Task statement: Of all the entries below, only the lines from the one with "Within HSE06 hybrid" up to and including the one with "SnAlPt8Ge6, Pm, -, r2SCAN" are to be duplicated exactly.

==== Working data ====

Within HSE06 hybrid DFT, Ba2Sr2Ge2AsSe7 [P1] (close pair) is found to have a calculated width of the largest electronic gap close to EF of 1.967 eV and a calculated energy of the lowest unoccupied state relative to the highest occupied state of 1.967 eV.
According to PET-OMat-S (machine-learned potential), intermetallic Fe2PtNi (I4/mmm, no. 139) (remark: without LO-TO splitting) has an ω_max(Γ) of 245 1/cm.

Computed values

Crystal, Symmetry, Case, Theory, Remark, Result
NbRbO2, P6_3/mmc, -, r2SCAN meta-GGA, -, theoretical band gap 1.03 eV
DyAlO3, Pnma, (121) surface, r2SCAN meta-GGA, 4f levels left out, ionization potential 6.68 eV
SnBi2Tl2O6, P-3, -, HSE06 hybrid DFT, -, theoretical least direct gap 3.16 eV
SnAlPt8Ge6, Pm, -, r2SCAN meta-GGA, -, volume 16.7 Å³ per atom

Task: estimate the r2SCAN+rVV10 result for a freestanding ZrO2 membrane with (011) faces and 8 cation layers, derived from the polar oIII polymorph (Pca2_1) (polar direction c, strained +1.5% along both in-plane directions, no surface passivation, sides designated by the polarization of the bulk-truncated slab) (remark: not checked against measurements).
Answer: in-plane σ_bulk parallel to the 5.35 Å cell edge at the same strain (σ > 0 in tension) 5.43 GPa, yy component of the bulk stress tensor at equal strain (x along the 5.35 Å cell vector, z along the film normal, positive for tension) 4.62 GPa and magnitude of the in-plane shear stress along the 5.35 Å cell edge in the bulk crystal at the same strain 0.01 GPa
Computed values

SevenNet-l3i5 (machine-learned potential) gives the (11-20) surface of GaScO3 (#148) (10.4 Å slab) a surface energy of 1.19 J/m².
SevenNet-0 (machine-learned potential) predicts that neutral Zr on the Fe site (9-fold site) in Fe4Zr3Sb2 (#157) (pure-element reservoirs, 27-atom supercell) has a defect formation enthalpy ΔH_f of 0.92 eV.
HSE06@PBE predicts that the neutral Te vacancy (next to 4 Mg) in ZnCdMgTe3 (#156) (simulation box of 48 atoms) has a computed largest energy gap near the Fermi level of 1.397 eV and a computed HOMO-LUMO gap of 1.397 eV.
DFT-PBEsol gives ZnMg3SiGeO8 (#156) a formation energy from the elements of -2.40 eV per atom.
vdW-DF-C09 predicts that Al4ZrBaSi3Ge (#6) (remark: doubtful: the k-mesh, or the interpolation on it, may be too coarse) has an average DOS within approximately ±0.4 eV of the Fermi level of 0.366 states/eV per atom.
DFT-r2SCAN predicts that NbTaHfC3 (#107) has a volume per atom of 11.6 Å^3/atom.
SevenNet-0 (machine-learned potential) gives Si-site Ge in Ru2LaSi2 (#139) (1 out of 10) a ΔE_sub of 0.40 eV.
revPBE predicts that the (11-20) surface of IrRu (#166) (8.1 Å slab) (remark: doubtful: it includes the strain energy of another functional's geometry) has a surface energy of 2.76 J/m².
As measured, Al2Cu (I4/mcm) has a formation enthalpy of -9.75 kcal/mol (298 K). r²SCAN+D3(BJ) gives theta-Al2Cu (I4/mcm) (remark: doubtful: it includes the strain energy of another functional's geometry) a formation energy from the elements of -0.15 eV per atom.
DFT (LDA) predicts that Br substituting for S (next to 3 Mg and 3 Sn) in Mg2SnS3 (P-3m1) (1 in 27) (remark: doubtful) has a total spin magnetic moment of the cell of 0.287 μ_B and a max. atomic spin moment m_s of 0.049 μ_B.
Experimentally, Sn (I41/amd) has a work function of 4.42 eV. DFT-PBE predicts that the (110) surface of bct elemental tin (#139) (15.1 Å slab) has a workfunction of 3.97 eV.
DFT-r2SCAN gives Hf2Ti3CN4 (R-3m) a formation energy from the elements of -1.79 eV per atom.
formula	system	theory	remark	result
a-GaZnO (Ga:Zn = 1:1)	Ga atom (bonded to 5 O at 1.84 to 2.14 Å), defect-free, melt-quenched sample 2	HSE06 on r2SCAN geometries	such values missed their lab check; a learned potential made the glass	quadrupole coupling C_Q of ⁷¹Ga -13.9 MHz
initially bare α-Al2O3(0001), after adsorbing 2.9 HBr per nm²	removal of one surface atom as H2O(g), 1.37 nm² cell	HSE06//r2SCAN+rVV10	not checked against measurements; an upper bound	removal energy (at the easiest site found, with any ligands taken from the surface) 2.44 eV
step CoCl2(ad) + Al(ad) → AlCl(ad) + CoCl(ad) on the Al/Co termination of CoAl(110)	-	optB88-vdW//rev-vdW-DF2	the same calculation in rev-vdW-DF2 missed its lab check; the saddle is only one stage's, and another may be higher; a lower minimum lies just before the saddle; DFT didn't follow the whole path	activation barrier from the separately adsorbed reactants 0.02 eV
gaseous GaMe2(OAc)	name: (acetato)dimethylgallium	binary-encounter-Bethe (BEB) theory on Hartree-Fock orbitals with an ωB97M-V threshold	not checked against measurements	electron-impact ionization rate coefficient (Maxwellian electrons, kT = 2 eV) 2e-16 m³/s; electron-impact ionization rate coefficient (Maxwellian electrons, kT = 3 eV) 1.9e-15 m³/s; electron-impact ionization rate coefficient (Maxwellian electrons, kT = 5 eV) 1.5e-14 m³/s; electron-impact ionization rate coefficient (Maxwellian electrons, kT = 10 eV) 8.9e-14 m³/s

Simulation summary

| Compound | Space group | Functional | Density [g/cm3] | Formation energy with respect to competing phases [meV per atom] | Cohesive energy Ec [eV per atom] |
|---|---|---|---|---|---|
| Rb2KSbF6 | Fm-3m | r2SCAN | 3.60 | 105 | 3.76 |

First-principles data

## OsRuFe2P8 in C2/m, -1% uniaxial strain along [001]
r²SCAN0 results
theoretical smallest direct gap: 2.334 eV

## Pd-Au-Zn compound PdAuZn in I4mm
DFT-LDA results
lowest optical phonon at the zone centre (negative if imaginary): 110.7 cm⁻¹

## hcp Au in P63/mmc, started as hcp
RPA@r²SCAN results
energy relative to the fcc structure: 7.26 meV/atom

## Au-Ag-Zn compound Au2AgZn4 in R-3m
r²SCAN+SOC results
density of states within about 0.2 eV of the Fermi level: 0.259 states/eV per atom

====
==== Working data ====

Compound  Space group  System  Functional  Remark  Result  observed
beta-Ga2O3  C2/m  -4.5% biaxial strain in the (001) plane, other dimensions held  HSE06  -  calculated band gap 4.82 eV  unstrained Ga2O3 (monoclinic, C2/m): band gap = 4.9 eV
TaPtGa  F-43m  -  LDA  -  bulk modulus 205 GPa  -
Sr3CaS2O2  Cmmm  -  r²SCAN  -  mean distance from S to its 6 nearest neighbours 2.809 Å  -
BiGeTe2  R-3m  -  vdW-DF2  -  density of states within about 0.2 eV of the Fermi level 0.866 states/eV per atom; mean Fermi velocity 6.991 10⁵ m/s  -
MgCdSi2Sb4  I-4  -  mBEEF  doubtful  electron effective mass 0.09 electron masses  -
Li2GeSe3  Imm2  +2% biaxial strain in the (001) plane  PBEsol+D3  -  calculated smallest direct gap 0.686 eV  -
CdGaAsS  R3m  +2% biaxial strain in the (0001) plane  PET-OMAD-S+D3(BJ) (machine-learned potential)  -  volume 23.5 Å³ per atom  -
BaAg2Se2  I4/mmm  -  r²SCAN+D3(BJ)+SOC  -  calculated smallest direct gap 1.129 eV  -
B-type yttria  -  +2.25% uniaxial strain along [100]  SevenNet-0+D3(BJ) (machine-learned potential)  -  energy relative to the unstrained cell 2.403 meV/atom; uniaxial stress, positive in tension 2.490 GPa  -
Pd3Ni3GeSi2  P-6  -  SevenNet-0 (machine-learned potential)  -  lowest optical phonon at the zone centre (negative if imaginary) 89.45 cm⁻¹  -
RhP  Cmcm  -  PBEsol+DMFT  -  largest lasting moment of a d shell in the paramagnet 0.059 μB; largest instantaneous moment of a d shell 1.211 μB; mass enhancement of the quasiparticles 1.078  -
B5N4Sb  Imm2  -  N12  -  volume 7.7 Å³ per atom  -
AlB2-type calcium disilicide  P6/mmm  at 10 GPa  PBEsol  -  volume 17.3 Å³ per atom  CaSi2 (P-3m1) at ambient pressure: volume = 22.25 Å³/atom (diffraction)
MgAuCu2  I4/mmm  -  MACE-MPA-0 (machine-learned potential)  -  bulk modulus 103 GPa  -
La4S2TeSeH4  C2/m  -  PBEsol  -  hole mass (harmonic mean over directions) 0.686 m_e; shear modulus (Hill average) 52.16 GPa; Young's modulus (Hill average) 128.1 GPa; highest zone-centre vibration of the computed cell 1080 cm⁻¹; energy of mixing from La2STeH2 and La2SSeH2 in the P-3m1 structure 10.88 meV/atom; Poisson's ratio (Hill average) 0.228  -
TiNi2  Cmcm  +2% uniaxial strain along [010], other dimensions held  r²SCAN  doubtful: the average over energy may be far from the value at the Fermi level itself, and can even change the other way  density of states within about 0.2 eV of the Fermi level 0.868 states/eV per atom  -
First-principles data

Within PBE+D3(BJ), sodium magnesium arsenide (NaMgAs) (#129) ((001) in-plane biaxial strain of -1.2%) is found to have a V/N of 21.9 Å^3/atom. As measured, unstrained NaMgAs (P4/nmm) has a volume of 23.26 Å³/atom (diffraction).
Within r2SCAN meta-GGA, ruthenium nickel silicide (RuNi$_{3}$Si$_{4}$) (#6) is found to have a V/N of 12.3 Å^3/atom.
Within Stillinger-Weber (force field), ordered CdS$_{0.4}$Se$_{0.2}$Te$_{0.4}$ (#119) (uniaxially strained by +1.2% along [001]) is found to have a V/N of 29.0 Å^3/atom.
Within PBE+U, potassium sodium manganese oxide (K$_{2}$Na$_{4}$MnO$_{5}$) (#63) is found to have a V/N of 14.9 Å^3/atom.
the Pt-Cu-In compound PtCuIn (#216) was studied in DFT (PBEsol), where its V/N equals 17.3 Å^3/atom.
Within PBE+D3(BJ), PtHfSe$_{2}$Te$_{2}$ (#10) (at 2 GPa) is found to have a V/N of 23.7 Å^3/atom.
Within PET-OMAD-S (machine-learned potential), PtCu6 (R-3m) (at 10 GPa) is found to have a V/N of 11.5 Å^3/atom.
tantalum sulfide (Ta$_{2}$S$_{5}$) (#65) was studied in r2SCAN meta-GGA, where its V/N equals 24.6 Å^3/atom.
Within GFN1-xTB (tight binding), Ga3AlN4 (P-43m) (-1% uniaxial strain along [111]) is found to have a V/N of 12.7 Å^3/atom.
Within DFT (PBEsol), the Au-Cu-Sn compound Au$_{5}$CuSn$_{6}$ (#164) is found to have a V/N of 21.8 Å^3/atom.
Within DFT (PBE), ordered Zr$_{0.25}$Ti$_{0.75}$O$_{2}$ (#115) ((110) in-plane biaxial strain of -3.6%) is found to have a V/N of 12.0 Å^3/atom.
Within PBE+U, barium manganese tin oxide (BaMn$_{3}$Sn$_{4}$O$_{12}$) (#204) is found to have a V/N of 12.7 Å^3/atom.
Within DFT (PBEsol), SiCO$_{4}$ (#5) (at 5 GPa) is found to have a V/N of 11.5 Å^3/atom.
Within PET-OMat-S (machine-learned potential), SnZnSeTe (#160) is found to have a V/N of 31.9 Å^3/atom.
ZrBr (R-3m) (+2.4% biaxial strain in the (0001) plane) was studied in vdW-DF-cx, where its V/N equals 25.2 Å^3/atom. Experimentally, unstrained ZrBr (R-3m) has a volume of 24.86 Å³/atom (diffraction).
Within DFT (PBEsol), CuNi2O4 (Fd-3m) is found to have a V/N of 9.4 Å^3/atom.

====

Solution to the problem:
Within HSE06 hybrid DFT, Ba2Sr2Ge2AsSe7 [P1] (close pair) is found to have a calculated width of the largest electronic gap close to EF of 1.967 eV and a calculated energy of the lowest unoccupied state relative to the highest occupied state of 1.967 eV.
According to PET-OMat-S (machine-learned potential), intermetallic Fe2PtNi (I4/mmm, no. 139) (remark: without LO-TO splitting) has an ω_max(Γ) of 245 1/cm.

Computed values

Crystal, Symmetry, Case, Theory, Remark, Result
NbRbO2, P6_3/mmc, -, r2SCAN meta-GGA, -, theoretical band gap 1.03 eV
DyAlO3, Pnma, (121) surface, r2SCAN meta-GGA, 4f levels left out, ionization potential 6.68 eV
SnBi2Tl2O6, P-3, -, HSE06 hybrid DFT, -, theoretical least direct gap 3.16 eV
SnAlPt8Ge6, Pm, -, r2SCAN meta-GGA, -, volume 16.7 Å³ per atom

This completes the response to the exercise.